Once the technicians have assembled the precise recipe, the loaded cafeteria tray moves next door to the Mixing Room, where the individual elements are churned. The result is a raw slab of never-before-tested rubber.
The trial-and-error research approach can be frustrating and seem never-ending. One Continental technician, watching the recipe go into an industrial mixer, quipped, “This equals job security.”
But it also leads to incremental breakthroughs that collectively reduce worldwide energy consumption and conserve finite natural resources.
When the slabs emerge from the mixing, they are cataloged and stored to await testing by other Continental technicians, who cut the slabs into a variety of shapes.
From some slabs, technicians create tiny tires barely a centimeter wide, which are tested for friction, rolling resistance and longevity. Promising recipes undergo further development.
Continental and other tire makers are responding to an urgent call by auto makers for improved fuel economy. In the U.S., vehicle makers must comply with sharply higher targets for their corporate average fuel economy by 2016. They are scrambling for ways to add efficiency to their fleets.
Better tires are one of the fastest and easiest ways to boost fuel economy. One car maker estimates that adding low-rolling-resistance tires to a light truck can improve the truck's fuel economy by 1 to 2.5 mpg.
In contrast, shedding 125 to 250 pounds adds only 0.3 to 0.5 mpg.
Terry Connolly, General Motors Co.'s director of tire and wheel systems, attests to the gains accomplished by the research conducted by Continental and other manufacturers. He estimated that rolling resistance—a measure of energy lost while moving a vehicle—has drop-ped industrywide by about 15 percent in four years.

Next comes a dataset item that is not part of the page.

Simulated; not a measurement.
{"formula": "NiBi", "space_group": "P6_3/mmc", "property": "surface energy and work function", "of": {"face": "(0 0 0 1)", "termination": "half a plane of Ni, with Bi at 1.31 Å beneath it as cut"}, "method": {"name": "r²SCAN on a slab", "program": "dft", "known_error": "In our r²SCAN tests, work functions were 0.2 eV too low on average and up to 0.7 (37 faces of 16 crystals), and five elements' mean surface energies within 21% of measurement; compounds' are untested."}, "notes": ["The slab has no spin, so any moment that Ni would take up at the face is left out.", "The surface stress is rough: in our test on one face of a metal, it went from 0.8 to 1.9 N/m with the mesh and the thickness.", "The cut leaves half of one plane on each side, and a face that ends in a whole plane can have very different values.", "The cut breaks 20.4 Ni–Bi (2.71 Å) and 6.8 Ni–Ni (2.62 Å) bonds per nm², for the two new faces together.", "The slab is bare and stoichiometric. A learned potential (PET-OMat) chose its cut and starting positions, from which r²SCAN relaxed it. A reconstruction may have been missed, and no other thickness was tried.", "The values leave out spin–orbit coupling."], "structure": {"cell": {"a": 4.116, "c": 5.242}, "sites": [["Ni", "2a", 0, 0, 0], ["Bi", "2c", "1/3", "2/3", 0.25]], "relaxed_in": "r²SCAN", "starting_structure": "a calculated one from the Materials Project", "slab": {"atoms": 24, "thickness_A": 15.7, "surface_cell": {"a": 4.12, "b": 7.13, "gamma": 90.0}}}, "values": {"surface_energy_J_per_m2": 1.07, "work_function_eV": 4.25, "tensile_surface_stress_averaged_over_directions_N_per_m": 1.7, "outer_atoms_move_out_from_slab_middle_A": {"Ni": -0.39}}, "ground_state": {"method": "r²SCAN", "program": "dft", "energy_above_hull_meV_per_atom": 24, "magnetic_order": "none"}, "notes_on_the_results": {"notes": ["Another cut of this face gives 1.1 J/m², as the mean of its two sides.", "Another cut of this face gives 1.07 J/m²."]}, "run_times": {"this_property": ["The learned potential PET-OMat, first guess at the structure, which DFT may not use (4 atoms): 9 s on 4 vCPUs (Intel Xeon).", "The learned potential PET-OMat, screening and relaxations of candidate slabs, 3 runs (at most 112 atoms): from 31 s (1 face) to 2.2 min (13 faces) on 16 vCPUs, summing to 3.3 min.", "r²SCAN relaxation in a fixed cell, 5 runs (cell with vacuum): from 12 s (12 atoms, 81 k-points, 5 steps) to 2.5 min (56 atoms, 20 k-points, 6 steps) on 16 vCPUs (AMD EPYC), summing to 4.8 min.", "r²SCAN single point, 6 runs: from 17 s (8 atoms, 1,456 k-points) to 2.3 min (56 atoms, 35 k-points, cell with vacuum) on 16 vCPUs (AMD EPYC), summing to 6.7 min.", "r²SCAN single point, 3 runs: from 11 s (4 atoms, 2,548 k-points) to 41 s (12 atoms, 196 k-points, cell with vacuum) on 4 vCPUs (AMD EPYC), summing to 91 s.", "Together these used 4.1 vCPU-hours.", "These runs were for 5 cuts of its faces together."]}}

“Traditionally, this kind of efficiency would have come at the expense of dynamic performance,” such as braking, handling, grip and noise, vibration and harshness, said Connolly, who works at GM's proving grounds in Milford, Mich. “But we've demanded and received the same level of performance from today's generation of low-rolling-resistance tires as we've had in standard tires.”
Noting the research under way at Continental and other tire manufacturers, Connolly said: “We expect to see more improvement over the next three to five years, but I personally doubt it can match the recent improvements. Based on what our best suppliers are telling us, I'd expect to see rolling resistance drop another 6 to 9 percent.”
Because tires consume about 20 percent of a traditional vehicle's energy—and 30 to 40 percent for electric vehicles—additional gains in tire technology could lead to overall fuel-efficiency increases of at least an additional 1 to 2 percent.
That is gold worth finding for auto makers—and tire makers.